* **Work order**
Given the material below, return only the lines starting at the line with "Mo 5.345 14.275 9.825" and ending at the line with "Mo 2.839 17.741 18.956", exactly as they appear.

==========

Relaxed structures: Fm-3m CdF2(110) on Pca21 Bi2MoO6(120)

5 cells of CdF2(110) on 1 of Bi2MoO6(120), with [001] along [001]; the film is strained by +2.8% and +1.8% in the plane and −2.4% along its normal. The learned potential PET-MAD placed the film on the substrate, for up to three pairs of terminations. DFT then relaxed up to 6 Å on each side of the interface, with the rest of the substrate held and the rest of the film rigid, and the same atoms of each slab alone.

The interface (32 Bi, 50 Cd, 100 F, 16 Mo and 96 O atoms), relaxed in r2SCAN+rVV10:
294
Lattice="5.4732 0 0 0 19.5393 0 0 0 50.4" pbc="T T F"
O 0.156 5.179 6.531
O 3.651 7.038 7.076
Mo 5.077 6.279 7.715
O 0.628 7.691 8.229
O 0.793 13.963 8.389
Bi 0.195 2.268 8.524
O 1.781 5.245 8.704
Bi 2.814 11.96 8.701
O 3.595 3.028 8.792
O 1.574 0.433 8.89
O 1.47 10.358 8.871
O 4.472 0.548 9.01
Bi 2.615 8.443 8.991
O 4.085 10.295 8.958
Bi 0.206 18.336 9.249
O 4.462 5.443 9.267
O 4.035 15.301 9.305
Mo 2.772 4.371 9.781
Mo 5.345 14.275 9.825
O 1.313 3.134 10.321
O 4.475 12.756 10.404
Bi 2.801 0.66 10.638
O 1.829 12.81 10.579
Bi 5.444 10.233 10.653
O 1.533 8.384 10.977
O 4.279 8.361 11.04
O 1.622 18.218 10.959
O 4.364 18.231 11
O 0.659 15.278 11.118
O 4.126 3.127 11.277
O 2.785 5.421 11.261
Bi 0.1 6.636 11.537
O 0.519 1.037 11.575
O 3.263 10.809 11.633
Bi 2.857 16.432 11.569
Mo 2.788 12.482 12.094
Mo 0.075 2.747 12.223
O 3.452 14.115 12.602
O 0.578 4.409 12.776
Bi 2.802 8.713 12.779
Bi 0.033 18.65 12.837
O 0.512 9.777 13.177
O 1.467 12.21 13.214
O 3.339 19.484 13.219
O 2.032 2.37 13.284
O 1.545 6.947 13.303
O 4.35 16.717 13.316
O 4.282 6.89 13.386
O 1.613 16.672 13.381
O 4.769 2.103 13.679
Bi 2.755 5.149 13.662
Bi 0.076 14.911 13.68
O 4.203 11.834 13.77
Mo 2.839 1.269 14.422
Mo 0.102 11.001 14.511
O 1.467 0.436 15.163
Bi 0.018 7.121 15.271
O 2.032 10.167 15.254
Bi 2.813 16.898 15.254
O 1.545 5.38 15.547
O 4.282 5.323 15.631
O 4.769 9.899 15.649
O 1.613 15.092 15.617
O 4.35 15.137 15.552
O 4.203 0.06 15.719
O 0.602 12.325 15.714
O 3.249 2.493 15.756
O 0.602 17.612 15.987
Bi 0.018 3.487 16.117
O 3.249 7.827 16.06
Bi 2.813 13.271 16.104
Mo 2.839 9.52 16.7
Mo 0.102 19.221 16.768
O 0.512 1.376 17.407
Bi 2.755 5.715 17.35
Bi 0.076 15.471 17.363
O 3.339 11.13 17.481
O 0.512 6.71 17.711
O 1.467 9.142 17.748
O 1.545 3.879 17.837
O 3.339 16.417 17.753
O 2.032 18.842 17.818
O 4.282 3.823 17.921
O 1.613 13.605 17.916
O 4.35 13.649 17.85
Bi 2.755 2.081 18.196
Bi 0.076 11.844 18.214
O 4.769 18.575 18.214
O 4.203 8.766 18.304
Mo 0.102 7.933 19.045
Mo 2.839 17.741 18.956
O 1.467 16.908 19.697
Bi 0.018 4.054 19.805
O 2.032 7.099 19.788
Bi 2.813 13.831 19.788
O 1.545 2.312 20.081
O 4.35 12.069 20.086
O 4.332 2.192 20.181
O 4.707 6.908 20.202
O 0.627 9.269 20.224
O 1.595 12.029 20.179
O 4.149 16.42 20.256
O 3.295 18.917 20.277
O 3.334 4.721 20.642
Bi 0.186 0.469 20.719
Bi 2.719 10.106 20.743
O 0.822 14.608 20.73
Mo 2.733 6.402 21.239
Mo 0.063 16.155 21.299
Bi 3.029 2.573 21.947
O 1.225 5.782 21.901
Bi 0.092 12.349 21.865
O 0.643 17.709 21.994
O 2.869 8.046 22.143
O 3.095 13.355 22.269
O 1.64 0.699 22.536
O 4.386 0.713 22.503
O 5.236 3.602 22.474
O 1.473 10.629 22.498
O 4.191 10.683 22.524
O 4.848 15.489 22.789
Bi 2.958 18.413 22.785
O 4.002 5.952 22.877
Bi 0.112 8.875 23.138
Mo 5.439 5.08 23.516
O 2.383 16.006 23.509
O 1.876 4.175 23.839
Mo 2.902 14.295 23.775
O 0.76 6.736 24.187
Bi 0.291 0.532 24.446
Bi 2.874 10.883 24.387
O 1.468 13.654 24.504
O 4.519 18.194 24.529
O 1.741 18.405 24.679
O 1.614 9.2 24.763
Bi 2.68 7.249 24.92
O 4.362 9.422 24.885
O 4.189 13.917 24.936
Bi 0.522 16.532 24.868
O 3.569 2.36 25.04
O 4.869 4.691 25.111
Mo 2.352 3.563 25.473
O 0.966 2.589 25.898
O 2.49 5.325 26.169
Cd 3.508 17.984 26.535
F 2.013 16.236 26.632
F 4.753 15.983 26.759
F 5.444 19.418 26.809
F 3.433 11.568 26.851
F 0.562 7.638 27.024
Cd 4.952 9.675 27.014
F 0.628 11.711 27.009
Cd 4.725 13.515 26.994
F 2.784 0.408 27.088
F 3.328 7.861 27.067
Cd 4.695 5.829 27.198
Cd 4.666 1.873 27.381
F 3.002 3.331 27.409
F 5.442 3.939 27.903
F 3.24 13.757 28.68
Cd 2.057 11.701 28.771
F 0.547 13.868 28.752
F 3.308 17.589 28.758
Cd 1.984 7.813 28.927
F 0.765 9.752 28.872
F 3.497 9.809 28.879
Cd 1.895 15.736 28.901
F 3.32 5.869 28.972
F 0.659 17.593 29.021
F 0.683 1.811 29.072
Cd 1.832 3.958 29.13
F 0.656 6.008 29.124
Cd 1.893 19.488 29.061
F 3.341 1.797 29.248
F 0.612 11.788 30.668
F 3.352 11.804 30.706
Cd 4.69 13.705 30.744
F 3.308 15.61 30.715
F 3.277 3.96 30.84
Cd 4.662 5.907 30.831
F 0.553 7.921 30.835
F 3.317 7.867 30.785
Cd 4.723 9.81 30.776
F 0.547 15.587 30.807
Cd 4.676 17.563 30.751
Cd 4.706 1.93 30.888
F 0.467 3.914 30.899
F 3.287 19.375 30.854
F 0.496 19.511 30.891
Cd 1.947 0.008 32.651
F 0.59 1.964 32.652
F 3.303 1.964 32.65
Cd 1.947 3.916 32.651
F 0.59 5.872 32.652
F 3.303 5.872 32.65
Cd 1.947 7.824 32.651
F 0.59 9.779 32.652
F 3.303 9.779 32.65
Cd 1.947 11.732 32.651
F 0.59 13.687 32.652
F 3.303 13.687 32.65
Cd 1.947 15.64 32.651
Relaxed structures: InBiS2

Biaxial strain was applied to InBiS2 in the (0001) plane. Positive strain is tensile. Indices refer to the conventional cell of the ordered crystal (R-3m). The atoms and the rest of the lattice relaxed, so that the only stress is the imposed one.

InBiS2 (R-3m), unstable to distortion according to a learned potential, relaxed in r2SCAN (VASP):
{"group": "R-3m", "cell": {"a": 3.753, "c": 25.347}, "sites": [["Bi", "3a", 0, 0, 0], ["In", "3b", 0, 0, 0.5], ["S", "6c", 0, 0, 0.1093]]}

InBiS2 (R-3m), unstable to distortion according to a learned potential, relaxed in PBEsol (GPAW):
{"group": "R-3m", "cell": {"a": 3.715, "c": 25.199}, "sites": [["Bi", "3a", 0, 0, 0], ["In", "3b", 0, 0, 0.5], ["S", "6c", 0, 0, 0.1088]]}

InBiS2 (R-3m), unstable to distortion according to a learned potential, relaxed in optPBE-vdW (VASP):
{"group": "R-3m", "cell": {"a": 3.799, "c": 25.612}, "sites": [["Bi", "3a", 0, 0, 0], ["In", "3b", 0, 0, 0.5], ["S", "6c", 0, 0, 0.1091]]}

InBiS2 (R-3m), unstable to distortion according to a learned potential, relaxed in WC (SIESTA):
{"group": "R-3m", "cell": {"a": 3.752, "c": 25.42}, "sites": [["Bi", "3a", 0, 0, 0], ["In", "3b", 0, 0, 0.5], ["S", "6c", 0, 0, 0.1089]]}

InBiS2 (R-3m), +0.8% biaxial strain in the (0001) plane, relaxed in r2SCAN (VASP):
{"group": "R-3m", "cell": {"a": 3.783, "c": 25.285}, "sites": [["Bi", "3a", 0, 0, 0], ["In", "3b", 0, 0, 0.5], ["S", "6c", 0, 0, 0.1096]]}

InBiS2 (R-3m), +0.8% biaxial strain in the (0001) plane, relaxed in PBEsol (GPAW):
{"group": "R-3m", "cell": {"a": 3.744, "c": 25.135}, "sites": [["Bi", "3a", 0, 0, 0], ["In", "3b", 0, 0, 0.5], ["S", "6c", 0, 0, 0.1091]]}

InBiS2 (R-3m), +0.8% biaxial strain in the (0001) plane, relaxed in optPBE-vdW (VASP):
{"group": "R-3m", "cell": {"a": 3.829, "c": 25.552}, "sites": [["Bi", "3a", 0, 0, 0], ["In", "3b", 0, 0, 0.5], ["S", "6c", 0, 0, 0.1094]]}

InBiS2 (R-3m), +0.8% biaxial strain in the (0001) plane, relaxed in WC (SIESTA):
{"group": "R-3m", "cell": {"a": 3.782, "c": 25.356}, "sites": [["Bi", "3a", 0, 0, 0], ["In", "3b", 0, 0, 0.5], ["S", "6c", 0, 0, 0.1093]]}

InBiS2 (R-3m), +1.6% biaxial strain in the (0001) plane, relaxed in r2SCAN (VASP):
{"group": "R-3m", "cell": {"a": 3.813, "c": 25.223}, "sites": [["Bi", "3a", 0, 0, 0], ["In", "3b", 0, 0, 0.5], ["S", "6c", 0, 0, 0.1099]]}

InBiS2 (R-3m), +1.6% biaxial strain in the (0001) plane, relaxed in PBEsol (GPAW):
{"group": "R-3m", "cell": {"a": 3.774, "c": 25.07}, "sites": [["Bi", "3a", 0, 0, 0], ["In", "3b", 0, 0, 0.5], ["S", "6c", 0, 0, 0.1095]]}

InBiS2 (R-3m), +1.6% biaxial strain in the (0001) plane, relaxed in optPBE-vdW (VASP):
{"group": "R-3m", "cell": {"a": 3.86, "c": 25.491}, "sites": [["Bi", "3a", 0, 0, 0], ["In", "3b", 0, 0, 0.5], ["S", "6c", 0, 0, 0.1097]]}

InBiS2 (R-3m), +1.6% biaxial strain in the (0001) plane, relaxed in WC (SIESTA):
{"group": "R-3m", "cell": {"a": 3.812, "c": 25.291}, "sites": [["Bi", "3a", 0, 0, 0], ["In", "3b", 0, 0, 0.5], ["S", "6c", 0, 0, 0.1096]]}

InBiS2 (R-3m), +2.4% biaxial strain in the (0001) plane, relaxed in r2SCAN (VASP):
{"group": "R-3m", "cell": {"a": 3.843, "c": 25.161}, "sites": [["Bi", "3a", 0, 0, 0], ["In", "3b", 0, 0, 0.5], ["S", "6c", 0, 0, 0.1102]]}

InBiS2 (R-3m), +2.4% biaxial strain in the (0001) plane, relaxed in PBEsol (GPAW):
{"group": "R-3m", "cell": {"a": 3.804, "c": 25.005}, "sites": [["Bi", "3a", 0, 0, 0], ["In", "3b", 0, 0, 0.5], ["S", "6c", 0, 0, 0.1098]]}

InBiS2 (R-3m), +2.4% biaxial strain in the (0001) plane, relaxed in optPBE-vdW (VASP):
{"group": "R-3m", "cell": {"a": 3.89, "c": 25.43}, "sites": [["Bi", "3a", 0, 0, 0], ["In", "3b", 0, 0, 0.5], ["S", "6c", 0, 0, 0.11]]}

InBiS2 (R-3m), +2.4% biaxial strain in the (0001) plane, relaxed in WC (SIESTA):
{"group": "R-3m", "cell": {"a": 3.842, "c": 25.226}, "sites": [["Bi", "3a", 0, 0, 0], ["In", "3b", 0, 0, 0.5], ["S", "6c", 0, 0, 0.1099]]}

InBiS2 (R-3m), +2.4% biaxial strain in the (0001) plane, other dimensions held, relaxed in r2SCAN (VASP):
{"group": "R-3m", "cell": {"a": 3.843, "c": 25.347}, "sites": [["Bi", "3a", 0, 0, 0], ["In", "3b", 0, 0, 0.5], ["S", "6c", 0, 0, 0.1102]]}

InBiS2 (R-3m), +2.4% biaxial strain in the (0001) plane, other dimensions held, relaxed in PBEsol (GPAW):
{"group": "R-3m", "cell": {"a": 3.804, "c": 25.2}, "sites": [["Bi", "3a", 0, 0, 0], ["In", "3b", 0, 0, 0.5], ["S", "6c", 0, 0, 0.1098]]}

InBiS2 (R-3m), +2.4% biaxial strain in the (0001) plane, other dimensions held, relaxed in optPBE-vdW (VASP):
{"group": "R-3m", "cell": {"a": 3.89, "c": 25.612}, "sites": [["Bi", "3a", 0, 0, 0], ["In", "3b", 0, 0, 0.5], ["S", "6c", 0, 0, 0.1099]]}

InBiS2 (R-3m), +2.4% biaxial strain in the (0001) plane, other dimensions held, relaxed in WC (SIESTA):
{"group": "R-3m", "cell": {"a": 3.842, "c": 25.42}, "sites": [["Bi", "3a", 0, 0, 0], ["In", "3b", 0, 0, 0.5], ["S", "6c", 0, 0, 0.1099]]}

==========

* **Worked solution**
Mo 5.345 14.275 9.825
O 1.313 3.134 10.321
O 4.475 12.756 10.404
Bi 2.801 0.66 10.638
O 1.829 12.81 10.579
Bi 5.444 10.233 10.653
O 1.533 8.384 10.977
O 4.279 8.361 11.04
O 1.622 18.218 10.959
O 4.364 18.231 11
O 0.659 15.278 11.118
O 4.126 3.127 11.277
O 2.785 5.421 11.261
Bi 0.1 6.636 11.537
O 0.519 1.037 11.575
O 3.263 10.809 11.633
Bi 2.857 16.432 11.569
Mo 2.788 12.482 12.094
Mo 0.075 2.747 12.223
O 3.452 14.115 12.602
O 0.578 4.409 12.776
Bi 2.802 8.713 12.779
Bi 0.033 18.65 12.837
O 0.512 9.777 13.177
O 1.467 12.21 13.214
O 3.339 19.484 13.219
O 2.032 2.37 13.284
O 1.545 6.947 13.303
O 4.35 16.717 13.316
O 4.282 6.89 13.386
O 1.613 16.672 13.381
O 4.769 2.103 13.679
Bi 2.755 5.149 13.662
Bi 0.076 14.911 13.68
O 4.203 11.834 13.77
Mo 2.839 1.269 14.422
Mo 0.102 11.001 14.511
O 1.467 0.436 15.163
Bi 0.018 7.121 15.271
O 2.032 10.167 15.254
Bi 2.813 16.898 15.254
O 1.545 5.38 15.547
O 4.282 5.323 15.631
O 4.769 9.899 15.649
O 1.613 15.092 15.617
O 4.35 15.137 15.552
O 4.203 0.06 15.719
O 0.602 12.325 15.714
O 3.249 2.493 15.756
O 0.602 17.612 15.987
Bi 0.018 3.487 16.117
O 3.249 7.827 16.06
Bi 2.813 13.271 16.104
Mo 2.839 9.52 16.7
Mo 0.102 19.221 16.768
O 0.512 1.376 17.407
Bi 2.755 5.715 17.35
Bi 0.076 15.471 17.363
O 3.339 11.13 17.481
O 0.512 6.71 17.711
O 1.467 9.142 17.748
O 1.545 3.879 17.837
O 3.339 16.417 17.753
O 2.032 18.842 17.818
O 4.282 3.823 17.921
O 1.613 13.605 17.916
O 4.35 13.649 17.85
Bi 2.755 2.081 18.196
Bi 0.076 11.844 18.214
O 4.769 18.575 18.214
O 4.203 8.766 18.304
Mo 0.102 7.933 19.045
Mo 2.839 17.741 18.956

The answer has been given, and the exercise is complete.